Friday, May 15, 2009

Out of the Frying Pan

Wednesday I finished my semester's masterpiece, "A Sociolinguistic Approach to Teaching Academic Literacy to ESL Students."

But there was no time to catch my breath after finishing that big paper. The very same day there was an all-day teacher training to attend, a crash course in the nitty-gritty details of teaching composition at our university.

There are seven of us, brand-spanking-new university teachers, colleagues I will be seeing a lot of come fall.

It is the strangest thing, this university life. There is no permanence to it; people come and go-- your classmates, your colleagues, your students.

Half of my graduate program cohort is graduating tomorrow, and half of us have another semester to go. The people without children blazed through, while the parents are doing it at a different pace. A couple of my undergraduate friends are graduating too. All in all, I have seven friends graduating.

The energy is building on campus, as you can imagine. As I was driving away today-- from the second all-day teacher training session-- the traffic was unpleasant, out-of-towners doing erratic things at all the intersections. I was happy to get out of there.

There will be no more of those trainings again until August, until which I have to plan out my class, plan each day's lesson, write the syllabus, choose the readings. The powers that be have assigned us a textbook from which to choose readings. I had different ideas, but I think I can make this work.

For summer work, I am applying at the Immersion English Language Institute, where I hope to teach English to foreign students. I never did hear back from CR, after submitting the best resume, cover letter, references and transcript of my life, they never even called me in for an interview. I am still not sure what to make of that.

So life moves forward. I will be glad when the festivities of graduation, the receptions and parties, are over so I can breathe the huge sigh of relief that I survived yet another semester of grad school. One more class and a thesis to go. I'm tired.


Anonymous said...

"It is the strangest thing, this university life. There is no permanence to it; people come and go-- your classmates, your colleagues, your students."

Yes. Whatever Arcata was in the years before 1913, it is the home of impermanence now. The friendships you make are real and wonderful, but then so many of your friends disperse to other parts of the globe.

Ah well. It's OK. It's just another adjustment to make, and a much less traumatic adjustment than others we have made.

It's just life in a college town. Think of it as part of its charm.

Anonymous said...

I remember how exhausted I would be at the end of the semester. But I also remember how excited I would be to start again.

I'm experiencing a bit of school envy reading this;>

Indie said...

Anonymous, that is a wonderful line: Arcata is the "home of impermanence." Wow, wow, wow. I really like that. You should write a poem or something with that title. I wish I'd thought of it!!!!

It's a good thing there is facebook to shrink the distance a little.

Kym, at the moment I can't imagine why anyone would envy the way I feel, but thanks for the reminder about the beginning of the semester excitement that is around the corner.

Anonymous said...

Thank you, Indie. If you'd like, you can title your first book "The Home of Impermanence."

§ **WORK ORDER**
Answer these questions using the blog post above.
1. What is the title of the paper the writer finished on Wednesday?
2. Where is the writer applying for summer work?
3. What does the writer say is left before finishing grad school?

§ **ENTRIES SUPPLIED**
First-principles data

| Crystal | Space group | System | Theory | Remark | Result | measured |
|---|---|---|---|---|---|---|
| tetragonal platinum(II) fluoride | P42/mnm | - | AM05 | doubtful: a missing or small moment may come from starting with too little spin, or none | near-Fermi-level density of states (DOS, window half-width ≈ 0.2 eV) 0.750 states/eV per atom | - |
| tetragonal RuSrBa2S6 | I4/m | - | PBEsol+DMFT | - | largest local d moment surviving at long times in the paramagnet 0.298 Bohr magnetons; largest instantaneous d-shell moment m_inst 1.280 Bohr magnetons | - |
| tetragonal HgGeBi2 | I-42d | +1.6% uniaxial strain along [110] | DFT-r2SCAN | - | near-Fermi-level density of states (DOS, window half-width ≈ 0.2 eV) 0.150 states/eV per atom; strain energy per atom 0.994 meV per atom; axial stress under uniaxial loading (tensile positive) 0.590 GPa | - |
| rhombohedral Cd2BO3F | R-3c | - | DFT-HSE06 | - | theoretical band-gap energy 3.76 eV | - |
| tetragonal Sn2CdS3 | I4/mmm | I4/mmm order | DFT-HSE06 | - | near-Fermi-level density of states (DOS, window half-width ≈ 0.4 eV) 0.039 states/eV per atom | - |
| tetragonal Zn2Pt2Sm | P4/mmm | - | optPBE-vdW | - | total magnetic moment per atom 1.18 μ_B/atom | - |
| cubic Au7LaO12 | Im-3 | - | mBEEF | - | near-Fermi-level density of states (DOS, window half-width ≈ 0.4 eV) 0.272 states/eV per atom | - |
| orthorhombic CaCuRbS2 | Cmme | - | TM | - | m_e* 0.76 m0 | - |
| tetragonal Bi2FeBa7O2 | I4/mmm | - | MACE-MPA-0 (machine-learned potential) | - | bulk modulus B_0 24 GPa | - |
| orthorhombic Sc5SeS4 | Immm | -1.5% uniaxial strain along [100], other dimensions held | DFT-r2SCAN | - | near-Fermi-level density of states (DOS, window half-width ≈ 0.2 eV) 0.534 states/eV per atom; strain energy per atom 2.217 meV per atom; axial stress under uniaxial loading (tensile positive) -2.665 GPa | - |
| rhombohedral MgCd3Se4 | R3m | - | DD-PBE0 | - | theoretical E_g (direct) 1.942 eV | - |
| orthorhombic MoTaHf2Ge2 | Pmc21 | - | PET-OMat-S (machine-learned potential) | - | formation energy -0.58 eV atom⁻¹ | - |
| C4MnNTe5 | C2/c | - | r2SCAN+D3(BJ) | doubtful | volume per atom 23.5 Å3/atom | - |
| TiFe2Ga | Fm-3m | - | SevenNet-0 (machine-learned potential) | doubtful: the cell is unstable against strain in DFT | bulk modulus B_0 171 GPa | - |
| monoclinic NiIr2PtGe4 | Pm | - | PET-OMat-S (machine-learned potential) | - | volume per atom 15.8 Å3/atom | - |
| orthorhombic Al3Ta2 | Cmcm | at 5 GPa | optB88-vdW | - | near-Fermi-level density of states (DOS, window half-width ≈ 0.2 eV) 0.554 states/eV per atom | - |
| SrTl2Se2O8 | R-3m | - | SevenNet-0 (machine-learned potential) | - | elastic constant C44 2.98 GPa; ν_VRH 0.392; longitudinal sound velocity v_l (polycrystalline) 1.798 km s⁻¹; transverse elastic wave velocity in the polycrystal 0.757 km s⁻¹; elastic Debye temperature θ_D 97.06 K | - |
| Au2AgCu2Sn2 | C2/m | - | DFT-r2SCAN | - | formation energy 0.05 eV atom⁻¹ | - |
| Sn2As2Se | R-3m | - | HSE06+D3(BJ) | - | theoretical band-gap energy 0.00 eV | - |
| triclinic Ni8Pt2FeMn5 | P-1 | -2% biaxial strain in the (001) plane | DFT-PBEsol | - | total magnetic moment per atom 1.10 μ_B/atom | - |
| tetragonal Ta2CrCN2 | I4/mmm | - | PET-OMat-S (machine-learned potential) | - | elastic constant C44 55.88 GPa; ν_VRH 0.344; longitudinal sound velocity v_l (polycrystalline) 5.524 km s⁻¹; transverse elastic wave velocity in the polycrystal 2.694 km s⁻¹; elastic Debye temperature θ_D 411.1 K | - |
| perovskite rubidium calcium hydride | - | +2.4% biaxial strain in the (001) plane, other dimensions held | DFT-HSE06 | - | theoretical E_g (direct) 4.480 eV; strain energy per atom 4.316 meV per atom; half-trace of the in-plane stress tensor (compression negative) 1.390 GPa | - |
| triclinic C6H4F8N2O6 | P-1 | +0.8% biaxial strain in the (100) plane | HSE06+D3 | - | maximum first-shell bond length around oxygen 1.424 angstrom; relative change in the (100) interplanar spacing -0.175 % | - |
| tetragonal Sn6ScCa | P4/mmm | - | DFT-PBEsol | - | formation energy -0.42 eV atom⁻¹ | - |
| Co7Pt | Fm-3m | +1% biaxial strain in the (001) plane | DFT-PBEsol | - | near-Fermi-level density of states (DOS, window half-width ≈ 0.2 eV) 1.170 states/eV per atom; DOS spin polarization near E_F -73.74 %; largest atomic spin magnetic moment 1.814 Bohr magnetons; half-trace of the in-plane stress tensor (compression negative) 2.918 GPa | - |
| monoclinic Sn4CuAg4Au | Pm | at 1 GPa | DFT-PBEsol | - | near-Fermi-level density of states (DOS, window half-width ≈ 0.2 eV) 0.318 states/eV per atom | - |
| trigonal Co2TiSi6 | P-3m1 | -2% biaxial strain in the (11-20) plane | PET-OMat-S (machine-learned potential) | - | strain energy per atom 7.723 meV per atom; half-trace of the in-plane stress tensor (compression negative) -4.452 GPa | - |
| trigonal Zn3SSe2 | P3m1 | - | DFT-PBEsol | - | formation energy -0.70 eV atom⁻¹ | - |
| C10H10Br6IN2P | C2/m | at 1 GPa | HSE06+D3 | - | maximum first-shell bond length around bromine 2.348 angstrom; change in cell volume -8.444 % | - |
| CrGa | P21 | - | DFT-PBEsol | doubtful: it relaxed to a cell whose proportions differ from the given one's by over 8% | volume per atom 13.1 Å3/atom | CrGa (R-3m): volume = 13.78 Å³/atom (diffraction) |
| GaBSb2 | R3m | - | DFT (LDA) | - | near-Fermi-level density of states (DOS, window half-width ≈ 0.2 eV) 0.061 states/eV per atom | - |
| GaAlN2 | Pmm2 | - | DFT-PBEsol | - | formation energy -1.06 eV atom⁻¹ | - |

Calculated properties

Crystal  Case  Functional  Remark  Result
a-InGaZnO (In:Ga:Zn = 2:1:3)  O atom (bonded to 1 In, 1 Ga and 2 Zn at 1.85 to 2.38 Å), quenched sample no. 2, free of defects  LAK on r2SCAN geometries  such values missed their lab check; a learned potential made the glass; the sign means little, as η is near 1  quadrupole coupling C_Q of ¹⁷O -3.27 MHz
InGaZnO4 in the amorphous state  O atom (bonded to 2 Ga and 1 Zn at 1.82 to 1.98 Å), quenched sample no. 2, free of defects  HSE06 on r2SCAN geometries  such values missed their lab check; a learned potential made the glass  quadrupole coupling C_Q of ¹⁷O 4.92 MHz
amorphous GaZnO_x (Ga/Zn = 1/2)  O atom (bonded to 1 Ga and 2 Zn; 3.99 Å from the defect) at interstitial H (charge +1; as a hydroxyl; nearest metals Zn at 2.3 Å, Ga at 2.4 Å, Ga at 2.8 Å, Zn at 3.0 Å and Zn at 3.1 Å)  r²SCAN  such values missed their lab check; a learned potential made the glass; includes a lasting rearrangement of the glass  quadrupole coupling C_Q of ¹⁷O 5.06 MHz; field-gradient asymmetry η 0.36
Ga2O3 in the amorphous state  O atom (bonded to 3 Ga; 3.48 Å from the defect) at an O vacancy (charge +2; the missing O was bonded to 3 Ga; nearest metals Ga at 2.2 Å, Ga at 2.3 Å, Ga at 2.7 Å, Ga at 3.3 Å and Ga at 3.8 Å)  r²SCAN  such values missed their lab check; a learned potential made the glass  quadrupole coupling C_Q of ¹⁷O 5.08 MHz; field-gradient asymmetry η 0.29
amorphous In-Ga-Zn oxide (In:Ga:Zn = 4:1:1)  O atom (bonded to 2 In and 1 Ga; 2.86 Å from the defect) at an O vacancy (charge +2; the missing O was bonded to 3 In and 1 Ga; nearest metals In at 2.2 Å, In at 2.3 Å, In at 2.4 Å, Ga at 2.4 Å and In at 3.1 Å)  LAK on r2SCAN geometries  such values missed their lab check; a learned potential made the glass  quadrupole coupling C_Q of ¹⁷O 4.04 MHz
a-InGaZnO (In:Ga:Zn = 2:2:1)  O atom (bonded to 1 In, 1 Ga and 1 Zn; 3.05 Å from the defect) at interstitial H (charge +1; as a hydroxyl; nearest metals In at 2.6 Å, In at 2.8 Å, In at 2.9 Å, In at 3.0 Å and Ga at 3.1 Å)  r²SCAN  such values missed their lab check; a learned potential made the glass; the sign means little, as η is near 1  quadrupole coupling C_Q of ¹⁷O -4.59 MHz; field-gradient asymmetry η 0.92
amorphous Ga-Zn oxide (Ga:Zn = 1:1)  O atom (bonded to 3 Ga; 3.58 Å from the defect) at interstitial H (charge +1; as a hydroxyl; nearest metals Ga at 2.4 Å, Ga at 2.4 Å, Ga at 2.9 Å, Ga at 3.1 Å and Ga at 3.7 Å)  r²SCAN  such values missed their lab check; a learned potential made the glass  quadrupole coupling C_Q of ¹⁷O 5.44 MHz; field-gradient asymmetry η 0.60
amorphous GaZnO_x (Ga/Zn = 1/5)  O atom (bonded to 1 Ga and 2 Zn; 4.00 Å from the defect) at interstitial H (charge +1; as a hydroxyl; nearest metals Zn at 2.4 Å, Zn at 2.6 Å, Zn at 2.6 Å, Zn at 3.0 Å and Ga at 3.0 Å)  r²SCAN  such values missed their lab check; a learned potential made the glass  quadrupole coupling C_Q of ¹⁷O 3.73 MHz; field-gradient asymmetry η 0.89
amorphous In-Ga-Zn oxide (In:Ga:Zn = 2:1:1)  O atom (bonded to 1 In and 2 Ga; 2.75 Å from the defect) at interstitial H (charge +1; as a hydroxyl; nearest metals Zn at 2.3 Å, Zn at 2.3 Å, In at 2.6 Å, Ga at 2.8 Å and In at 3.0 Å)  LAK on r2SCAN geometries  such values missed their lab check; a learned potential made the glass  quadrupole coupling C_Q of ¹⁷O 3.68 MHz
amorphous InGaO_x (In/Ga = 1/1)  O atom (bonded to 2 In and 1 Ga; 3.18 Å from the defect) at an O vacancy (charge +2; the missing O was bonded to 3 In and 1 Ga; nearest metals Ga at 2.0 Å, In at 2.3 Å, In at 2.5 Å, In at 2.7 Å and In at 3.3 Å)  HSE06 on r2SCAN geometries  such values missed their lab check; a learned potential made the glass  quadrupole coupling C_Q of ¹⁷O 6.10 MHz
amorphous InZnO_x (In/Zn = 2/1)  O atom (bonded to 3 In and 1 Zn at 1.94 to 2.26 Å), quenched sample no. 1, free of defects  LAK on r2SCAN geometries  such values missed their lab check; a learned potential made the glass  quadrupole coupling C_Q of ¹⁷O 2.59 MHz
a-InGaZnO (In:Ga:Zn = 3:2:1)  O atom (bonded to 3 In; to 4 In without the defect; 2.36 Å from the defect) at an O vacancy holding two H (charge +2; as one H on metal and a hydroxyl; the missing O was bonded to 2 In and 1 Zn; nearest metals In at 1.9 Å, Zn at 2.3 Å, In at 2.6 Å, Ga at 2.9 Å and Ga at 3.3 Å)  LAK on r2SCAN geometries  such values missed their lab check; a learned potential made the glass  quadrupole coupling C_Q of ¹⁷O 4.04 MHz
a-InGaZnO (In:Ga:Zn = 1:1:4)  O atom (bonded to 2 In and 1 Ga; 3.28 Å from the defect) at an O vacancy (charge +2; the missing O was bonded to 2 In and 2 Zn; nearest metals Zn at 2.4 Å, In at 2.4 Å, In at 2.4 Å, Zn at 2.9 Å and Zn at 3.4 Å)  r²SCAN  such values missed their lab check; a learned potential made the glass  quadrupole coupling C_Q of ¹⁷O 4.61 MHz; field-gradient asymmetry η 0.49
a-InGaZnO (In:Ga:Zn = 1:4:1)  O atom (bonded to 2 Ga and 1 Zn at 1.79 to 1.95 Å), quenched sample no. 2, free of defects  r²SCAN  such values missed their lab check; a learned potential made the glass  quadrupole coupling C_Q of ¹⁷O 4.67 MHz; field-gradient asymmetry η 0.58
a-InGaZnO (In:Ga:Zn = 1:1:2)  O atom (bonded to 1 In and 2 Ga; 2.92 Å from the defect) at an O vacancy (charge 0; the missing O was bonded to 1 Ga and 2 Zn; nearest metals Ga at 1.5 Å, Zn at 1.6 Å, Zn at 2.0 Å, Zn at 3.5 Å and Zn at 3.6 Å)  LAK on r2SCAN geometries  such values missed their lab check; a learned potential made the glass  quadrupole coupling C_Q of ¹⁷O 5.70 MHz
amorphous InZnO_x (In/Zn = 1/1)  O atom (bonded to 3 In and 1 Zn; 2.71 Å from the defect) at an O vacancy holding one H (charge +1; as H on metal; the missing O was bonded to 3 In and 1 Zn; nearest metals In at 2.0 Å, In at 2.3 Å, In at 2.5 Å, Zn at 2.6 Å and Zn at 2.6 Å)  LAK on r2SCAN geometries  such values missed their lab check; a learned potential made the glass  quadrupole coupling C_Q of ¹⁷O 3.00 MHz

DFT results

Compound  Symmetry  Theory  Result
GaMnZn$_2$  No. 139  r2SCAN  average QTAIM charge of Mn 0.41 e; average QTAIM charge of Zn -0.10 e; average QTAIM charge of Ga -0.22 e
CsMnPuS$_3$  No. 63  r2SCAN+rVV10  electron effective mass 1.20 m0
Ba$_4$BrPSe$_2$  No. 10  r2SCAN+rVV10  ΔE$_{hull}$ 35 meV per atom; E$_{coh}$ 4.51 eV per atom; D$_{calc}$ 4.69 g cm⁻³
AgCuO$_4$V  No. 82  r2SCAN+U  average QTAIM charge of Ag 0.73 e; average QTAIM charge of Cu 1.23 e; average QTAIM charge of V 2.26 e; average QTAIM charge of O -1.05 e
Ti4Fe5Zn  P4/mmm  r2SCAN  V$_{zz}$ at the Zn nucleus -0.73 ×10²¹ V/m²; asymmetry parameter η of the Zn EFG tensor 0.00; absolute value of the nuclear quadrupole coupling constant of zinc 2.15 MHz; highest Zn NQR frequency 0.645 MHz
BiInTl  No. 187  r2SCAN+rVV10  N(E$_F$) 0.44 per eV per atom
O$_5$Pb$_3$Te  No. 36  r2SCAN+rVV10  electron effective mass 1.20 m0
C$_4$H$_{10}$N$_{12}$O$_2$  No. 9  r2SCAN+rVV10  electron effective mass 11.00 m0
Cs$_4$S$_{11}$Ta$_2$  No. 29  r2SCAN+rVV10  electron DOS effective mass 3.0 m0; effective density of states for electrons at T = 300 K 1.3e+20 cm^-3; E$_{CB2}$ − E$_{CB1}$ 0.00 eV; hole effective mass 13 m0; effective hole mass for density of states calculations 10 m0; effective density of states at the valence band edge at 300 K 8e+20 cm^-3
C$_9$H$_9$N$_5$O$_3$  No. 9  r2SCAN+rVV10  Pugh's ratio B/G 4.33; longitudinal sound velocity v$_L$ 3.78 km s⁻¹; transverse sound velocity 1.59 km s⁻¹; mean acoustic wave velocity 1.80 km s⁻¹; Debye temperature θ$_D$ 251 K; lower limit of lattice thermal conductivity 0.85 W/(m K)
Hf3Zr4TiN8  R-3m  r2SCAN  Hf 5d orbital occupancy per atom 2.3; centroid of the occupied Hf 5d PDOS (E$_F$ = 0) -4.93 eV; Zr 4d orbital occupancy per atom 2.5; centroid of the occupied Zr 4d PDOS (E$_F$ = 0) -4.22 eV; Ti 3d orbital occupancy per atom 2.5; centroid of the occupied Ti 3d PDOS (E$_F$ = 0) -3.44 eV
BiPd$_8$Sr$_3$  No. 160  r2SCAN  reflectivity for light of wavelength 450 nm 48 %; reflectivity for light of wavelength 550 nm 51 %; reflectivity for light of wavelength 633 nm 54 %; reflectivity for light of wavelength 650 nm 55 %
SSnZr$_3$  No. 62  r2SCAN  D(E$_F$) with spin-orbit interaction 0.40 per eV per atom
FrGdTe$_2$  No. 166  r2SCAN+rVV10 shifted to the HSE06 gap  calculated energy difference ΔE (absorption onset minus band gap) 0.47 eV; direct optical absorption onset E$_{onset}$ at 10 μm⁻¹ 2.70 eV; absorption coefficient at 589 nm from direct transitions 0.30 per μm; maximum theoretical PV efficiency for a 0.5-micrometer-thick absorber (direct absorption only) 14.3 %
Br$_6$K$_2$LaNa  No. 14  r2SCAN+rVV10  volume 34 A^3/atom
BCsLi$_2$S$_3$  No. 62  r2SCAN shifted to the HSE06 gap  direct optical absorption onset E$_{onset}$ at 1 μm⁻¹ 4.36 eV; calculated energy difference ΔE (absorption onset minus band gap) 0.22 eV; direct optical absorption onset E$_{onset}$ at 10 μm⁻¹ 4.64 eV; absorption coefficient at 589 nm from direct transitions 0.00 per μm; maximum theoretical PV efficiency for a 0.5-micrometer-thick absorber (direct absorption only) 0.0 %
TbDyCl3  C2/m  r2SCAN+rVV10 shifted to the HSE06 gap  principal refractive index at 589 nm (8° from a) 1.95; refractive index (589 nm, nearly ⊥ ab plane) 2.64; refractive index along the b axis at 589 nm 3.90
Au$_2$C$_3$N$_3$Sc$_8$  No. 164  r2SCAN  D(E$_F$) with spin-orbit interaction 0.40 per eV per atom
Sc4PdIn3  P4/mmm  r2SCAN  bulk modulus B$_0$ 78 GPa
Ba3Al2ZrO8  P-3m1  HSE06  calculated lowest direct bandgap 5.27 eV; calculated band gap including spin-orbit coupling 5.18 eV
KGaCl$_4$ (potassium tetrachlorogallate)  No. 52  r2SCAN+rVV10 shifted to the HSE06 gap  n (E ∥ a, λ = 589 nm) 1.68; refractive index along the b axis at 589 nm 1.67; refractive index along the c axis at 589 nm 1.67
AgBr$_4$K$_2$Tl  No. 63  r2SCAN+rVV10  mean K Bader volume 21.0 Å³; mean Tl Bader volume 34.0 Å³; mean Ag Bader volume 23.6 Å³; mean Br Bader volume 41.6 Å³
Ga$_2$InPd$_8$  No. 12  r2SCAN  Re(ε) at 633 nm -7.2; imaginary permittivity ε″ at 633 nm 17
La$_6$P$_2$S$_3$Sb  No. 12  r2SCAN+rVV10  centroid of the occupied Sb 5p PDOS (E$_F$ = 0) -2.27 eV; P 3p orbital occupancy per atom 3.8; centroid of the occupied P 3p PDOS (E$_F$ = 0) -2.60 eV; S 3p orbital occupancy per atom 4.6; centroid of the occupied S 3p PDOS (E$_F$ = 0) -4.41 eV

§ **EXPECTED OUTPUT**
1. "A Sociolinguistic Approach to Teaching Academic Literacy to ESL Students."
2. The Immersion English Language Institute.
3. One more class and a thesis.